| Problem to work on |
Give back an exact copy of the lines below, from the first through the line with "with the dangling"; please stop there.

▼▼▼

{"compound": "SiO2(101) surface in the α-cristobalite phase with a silanol number of 4.9 OH/nm² (single silanols)", "system": "etch step (*NH)SiF3 + H2O(g) → *NH2 + SiF3(OH)(g) (H2O breaking the last Si-N back bond), periodic slab with a lateral area of 1.63 nm²", "method": "r2SCAN+rVV10", "change in the cell's outward dipole (after the step, with any gaseous product gone, from the surface before the step) [e Å]": 0.34}
{"compound": "NH2/NH-terminated a-Si3N4 (4.3 NH2 nm⁻², 4.3 NH nm⁻²)", "system": "etch step (*N)2(*NH)SiF + H2O(g) → (*N)(*NH)SiF(OH) + *NH (H2O breaking the Si-N back bond (to *N)), reacting Si: initial d(Si-F) = 1.61 Å, d(Si-N) = 1.70, 1.78, 1.82 Å, 1.82 Å bond broken, 1.16 nm² supercell", "method": "r2SCAN+rVV10", "remark": "its edge-sharing tetrahedra may be unusually reactive; one patch of a glass that a learned potential made; one site of one small amorphous model; the surface is metastable, as it has a lower form", "change in the cell's outward dipole (with the products adsorbed, from the surface before the step) [e Å]": -0.13}
{"compound": "Si(100)-2×1 slab with the dangling bond of every dimer atom saturated by one H", "system": "reaction Si-H* + GaEt3 → Si-GaEt2* + C2H6 (ligand exchange on a hydrogen-ended surface), periodic cell with a 1.18 nm² cross section", "method": "r2SCAN+rVV10", "change in the cell's outward dipole (at the transition state, from the surface before the step) [e Å]": 0.25, "Hirshfeld charge of the reacting Si atom (at the transition state) [e]": 0.01, "Hirshfeld charge of the reacting H atom (at the transition state) [e]": -0.01, "Hirshfeld charge of the reacting Ga atom (at the transition state) [e]": 0.34, "Hirshfeld charge of the reacting C atom (at the transition state) [e]": -0.13, "change in the cell's outward dipole (after the step, with any gaseous product gone, from the surface before the step) [e Å]": 0.20}
{"compound": "H-Ge(100) surface (2×1, 1 H on each dimer atom)", "system": "etch step (*Ge)GeF3 + HF(g) + H2O(g) → *GeH + GeF4(g) + H2O(g) (HF breaking the last Ge-Ge back bond, with H2O as the proton's relay; once the site has reacted with 2 HF), periodic slab with a lateral area of 1.28 nm²", "method": "r2SCAN+rVV10", "change in the cell's outward dipole (at the transition state, from the surface before the step) [e Å]": 0.24, "Hirshfeld charge of the reacting F atom (at the transition state) [e]": -0.21, "Hirshfeld charge of the reacting O atom (at the transition state) [e]": -0.14}
{"compound": "silicon (110) passivated with hydrogen except at the sites involved", "system": "reaction SiCl3* + H* → SiCl2* + HCl(g) (elimination from an adsorbed fragment; the group's Cl leaves with the other site's H, and its Si atom bonds to that site) at two bonded surface atoms (Ge-SiCl3 and Ge-H), periodic cell with a 1.25 nm² cross section", "method": "r2SCAN+rVV10", "remark": "the saddle may be that of another motion", "change in the cell's outward dipole (at the transition state, from the surface before the step) [e Å]": 0.06, "Hirshfeld charge of the reacting Ge atom (at the transition state) [e]": -0.04, "Hirshfeld charge of the reacting H atom (at the transition state) [e]": 0.03, "Hirshfeld charge of the reacting Si atom (at the transition state) [e]": 0.33, "Hirshfeld charge of the reacting Cl atom (at the transition state) [e]": -0.17}
{"compound": "clean MgO(100) surface", "system": "etch step PF3(g) → F (on 2 Mg) + PF2 (on 2 Mg and 1 O) (PF3 breaking its P-F bond), periodic slab with a lateral area of 1.41 nm²", "method": "r2SCAN+rVV10", "remark": "the saddle covers only a later part of the step; the saddle may be that of another motion", "change in the cell's outward dipole (at the transition state, from the surface before the step) [e Å]": -0.48}
{"compound": "H-passivated Si(001)-2×1", "system": "neutral N atom on Si's site, periodic cell with a 2.36 nm² cross section", "method": "r2SCAN+rVV10", "change in the cell's outward dipole (with N in the top atomic layer, without that site's H, from the slab with N in the ninth atomic layer) [e Å]": -0.01}
{"compound": "clean InP(110)", "system": "reaction AsH3(g) → AsH2* + H* (dissociative adsorption; AsH2 goes to the In atom and H to the P atom) at two top atoms that surface each other across a trough (bare In and bare P), 1.47 nm² cell", "method": "r2SCAN+rVV10", "change in the cell's outward dipole (at the transition state, from the surface before the step) [e Å]": 0.16, "change in the cell's outward dipole (with the products adsorbed, from the surface before the step) [e Å]": -0.08}
{"compound": "4H-SiC(000-1) slab with the remaining surface sites capped by H atoms", "system": "reaction SiH3* + H* → SiH2* + H2(g) (elimination from an adsorbed fragment; the group's H leaves with the other site's H) at two neighbouring top atoms (C-SiH3 and C-H), periodic cell with a 0.98 nm² cross section", "method": "r2SCAN+rVV10", "change in the cell's outward dipole (at the transition state, from the surface before the step) [e Å]": 0.12, "change in the cell's outward dipole (after the step, with any gaseous product gone, from the surface before the step) [e Å]": 0.00}
{"compound": "hydrogen-terminated Si(001)-2×1 surface with an in-plane strain of +1.5%", "system": "neutral Sn atom on Si's site, periodic cell with a 2.44 nm² cross section", "method": "r2SCAN+rVV10", "change in the cell's outward dipole (with Sn in the top atomic layer, from the slab with Sn in the ninth atomic layer) [e Å]": 0.02, "change in the cell's outward dipole (with Sn in the second atomic layer, from the slab with Sn in the ninth atomic layer) [e Å]": 0.01, "change in the cell's outward dipole (with Sn in the third atomic layer (between the dimer rows), from the slab with Sn in the ninth atomic layer) [e Å]": 0.01, "change in the cell's outward dipole (with Sn in the third atomic layer (under a dimer row), from the slab with Sn in the ninth atomic layer) [e Å]": -0.02, "change in the cell's outward dipole (with Sn in the fourth atomic layer (between the dimer rows), from the slab with Sn in the ninth atomic layer) [e Å]": 0.00, "change in the cell's outward dipole (with Sn in the fourth atomic layer (under a dimer row), from the slab with Sn in the ninth atomic layer) [e Å]": -0.01}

AuNiTe2 [R-3m, rhombohedral] (at the lattice parameters of AgNiTe2) was studied in r²SCAN, where its avg. NN distance r_NN equals 2.719 Å and its mean distance between the gold site and the 6 closest atoms equals 2.976 Å. Ca2CuO3 [Immm, orthorhombic] (under biaxial strain of -2% in the (100) plane) was studied in r²SCAN, where its computed bandgap equals 0.00 eV. When unstrained Ca2CuO3 (Immm) is measured, the band gap is 1.7 eV (electron spectroscopy). Within PBEsol+D3(BJ), Al4AsBi3 [Pmm2, orthorhombic] is found to have a computed bandgap of 0.00 eV. YAgS2 [P2/m, monoclinic] was studied in r²SCAN, where its total (electronic + ionic) dielectric constant equals 15.5. Ti2Au3 [P4/nmm] was studied in MACE-MPA-0 (machine-learned potential), where its formation enthalpy equals -0.41 eV per atom. Al4Se3S3 [Cm, monoclinic] (+1% uniaxial deformation along [001]) was studied in r²SCAN+D3(BJ), where its strain energy equals 0.719 meV per atom and its stress along the uniaxial loading direction (positive for tension) equals 1.091 GPa. Within MACE-MPA-0 (machine-learned potential), MgScAuCu [F-43m, cubic] is found to have an incompressibility of 73 GPa. Within OFR2, Ti2Co [I4/mmm] (at 4 GPa) is found to have a cell volume per atom of 13.6 A^3/atom. Experiment gives Ti2Co (Fd-3m) at ambient pressure a volume of 12.70 Å³/atom (diffraction). Within PET-OMat-S (machine-learned potential), MgCrF6 [R-3, rhombohedral] is found to have a softest optical mode frequency at q = 0 (negative if unstable) of 92.68 cm^-1. Within MACE-MPA-0 (machine-learned potential), Ti2NbAl5 [Pmmm, orthorhombic] is found to have a cell volume per atom of 16.1 A^3/atom. Within HSE06+BSE, GaCl2I [P-1] is found to have a lowest direct exciton binding energy of 1.884 eV, an E_X (lowest bright state) of 3.446 eV and a refractive index at 589 nm including excitonic effects of 1.947. Ni2PdSn [P63/mmc, hexagonal] was studied in PET-OMat-S (machine-learned potential), where its formation enthalpy equals -0.15 eV per atom. Ba2SrHf3O9 [P-3m1] was studied in PBEsol, where its computed minimum vertical band gap equals 3.736 eV. YGaO2Te [P4mm, tetragonal] was studied in LDA, where its DOS within ~0.2 eV of E_F equals 0.137 states/eV per atom. Within PBEsol, Al2O3 [R3m, rhombohedral] (under biaxial strain of +3% in the (0001) plane) (remark: without LO-TO splitting) is found to have a highest Γ-point phonon frequency of 730 cm^-1. Experiment gives unstrained Al2O3 (corundum, R-3c) a highest zone-centre phonon of 751 cm⁻¹ (ceramic, Raman backscattering). Ti3Cu4Sn2 [P-62m, hexagonal] was studied in r²SCAN (remark: doubtful), where its electron-phonon resistivity at 300 K equals 175.6 micro-ohm cm. Within CHGNet 0.3.0 (machine-learned potential), B20 PtAl [P213] (+1.6% biaxial strain in the (111) plane, other dimensions held) (remark: without LO-TO splitting) is found to have a highest Γ-point phonon frequency of 266 cm^-1. Within SOGGA, Cu2CdSnS2Se2 [C2] (+1.5% biaxial strain in the (001) plane) is found to have a softest optical mode frequency at q = 0 (negative if unstable) of 50.24 cm^-1. Within PBEsol, FrRb2Ag3As2 [R-3m] is found to have an average electron effective mass of 0.26 m0. BaCaZn [P4/nmm] was studied in HSEsol+SOC, where its DOS within ~0.2 eV of E_F equals 0.837 states/eV per atom. SrAu2GeS2Se2 [C2, monoclinic] was studied in r²SCAN (remark: without LO-TO splitting), where its highest Γ-point phonon frequency equals 375 cm^-1. CdHg3Zn2Se6 [P1, triclinic] was studied in MACE-MPA-0 (machine-learned potential), where its polycrystalline transverse sound velocity equals 1.543 km/s and its Debye temperature from elastic constants equals 169.5 K. MgIrZn2 [P4/mmm, tetragonal] was studied in HSE06, where its stiffness matrix element C13 equals 100.5 GPa, its stiffness matrix element C33 equals 174.6 GPa, its stiffness matrix element C44 equals 74.70 GPa, its Poisson's ratio (Hill) equals 0.314, its isotropic aggregate V_P equals 4.465 km/s and its polycrystalline transverse sound velocity equals 2.325 km/s. Y2NBi [P4/nmm, tetragonal] (under biaxial strain of +2% in the (110) plane) was studied in r²SCAN, where its softest optical mode frequency at q = 0 (negative if unstable) equals 47.46 cm^-1. Within PET-OMat-S (machine-learned potential), Al4N3As [Cm, monoclinic] is found to have a max. Γ phonon freq. (computed cell) of 625.3 cm^-1. Within LDA+SOC, NaLiMgTe2 [P3m1, trigonal] is found to have a computed minimum vertical band gap of 1.431 eV. Mg2STe [P3m1, trigonal] was studied in r²SCAN, where its mass per unit volume equals 3.106 g/cc, its avg. NN distance r_NN equals 2.540 Å, its cell length a equals 4.291 Å, its c equals 6.982 Å and its mean distance between the magnesium site and the 4 closest atoms equals 2.633 Å. GeCl2 [Pnma] was studied in PET-MAD-S 1.6+D3(BJ) (machine-learned potential), where its cell volume per atom equals 29.6 A^3/atom. Within r²SCAN, Ta3NbC2N2 [Pmm2, orthorhombic] is found to have a DOS within ~0.2 eV of E_F of 0.497 states/eV per atom. Within optPBE-vdW, C54 TiGe2 [Fddd] is found to have a DOS within ~0.2 eV of E_F of 0.378 states/eV per atom. Ba2Ag2S2Se [C2/m, monoclinic] was studied in PBEsol (remark: doubtful), where its total (electronic + ionic) dielectric constant equals 13.3. Within PBEsol, PuCl3 [P63/m] (+1.5% biaxial strain in the (0001) plane) is found to have a net spin moment of 1.25 μB per atom.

▲▲▲

| Expected answer |
{"compound": "SiO2(101) surface in the α-cristobalite phase with a silanol number of 4.9 OH/nm² (single silanols)", "system": "etch step (*NH)SiF3 + H2O(g) → *NH2 + SiF3(OH)(g) (H2O breaking the last Si-N back bond), periodic slab with a lateral area of 1.63 nm²", "method": "r2SCAN+rVV10", "change in the cell's outward dipole (after the step, with any gaseous product gone, from the surface before the step) [e Å]": 0.34}
{"compound": "NH2/NH-terminated a-Si3N4 (4.3 NH2 nm⁻², 4.3 NH nm⁻²)", "system": "etch step (*N)2(*NH)SiF + H2O(g) → (*N)(*NH)SiF(OH) + *NH (H2O breaking the Si-N back bond (to *N)), reacting Si: initial d(Si-F) = 1.61 Å, d(Si-N) = 1.70, 1.78, 1.82 Å, 1.82 Å bond broken, 1.16 nm² supercell", "method": "r2SCAN+rVV10", "remark": "its edge-sharing tetrahedra may be unusually reactive; one patch of a glass that a learned potential made; one site of one small amorphous model; the surface is metastable, as it has a lower form", "change in the cell's outward dipole (with the products adsorbed, from the surface before the step) [e Å]": -0.13}
{"compound": "Si(100)-2×1 slab with the dangling bond of every dimer atom saturated by one H", "system": "reaction Si-H* + GaEt3 → Si-GaEt2* + C2H6 (ligand exchange on a hydrogen-ended surface), periodic cell with a 1.18 nm² cross section", "method": "r2SCAN+rVV10", "change in the cell's outward dipole (at the transition state, from the surface before the step) [e Å]": 0.25, "Hirshfeld charge of the reacting Si atom (at the transition state) [e]": 0.01, "Hirshfeld charge of the reacting H atom (at the transition state) [e]": -0.01, "Hirshfeld charge of the reacting Ga atom (at the transition state) [e]": 0.34, "Hirshfeld charge of the reacting C atom (at the transition state) [e]": -0.13, "change in the cell's outward dipole (after the step, with any gaseous product gone, from the surface before the step) [e Å]": 0.20}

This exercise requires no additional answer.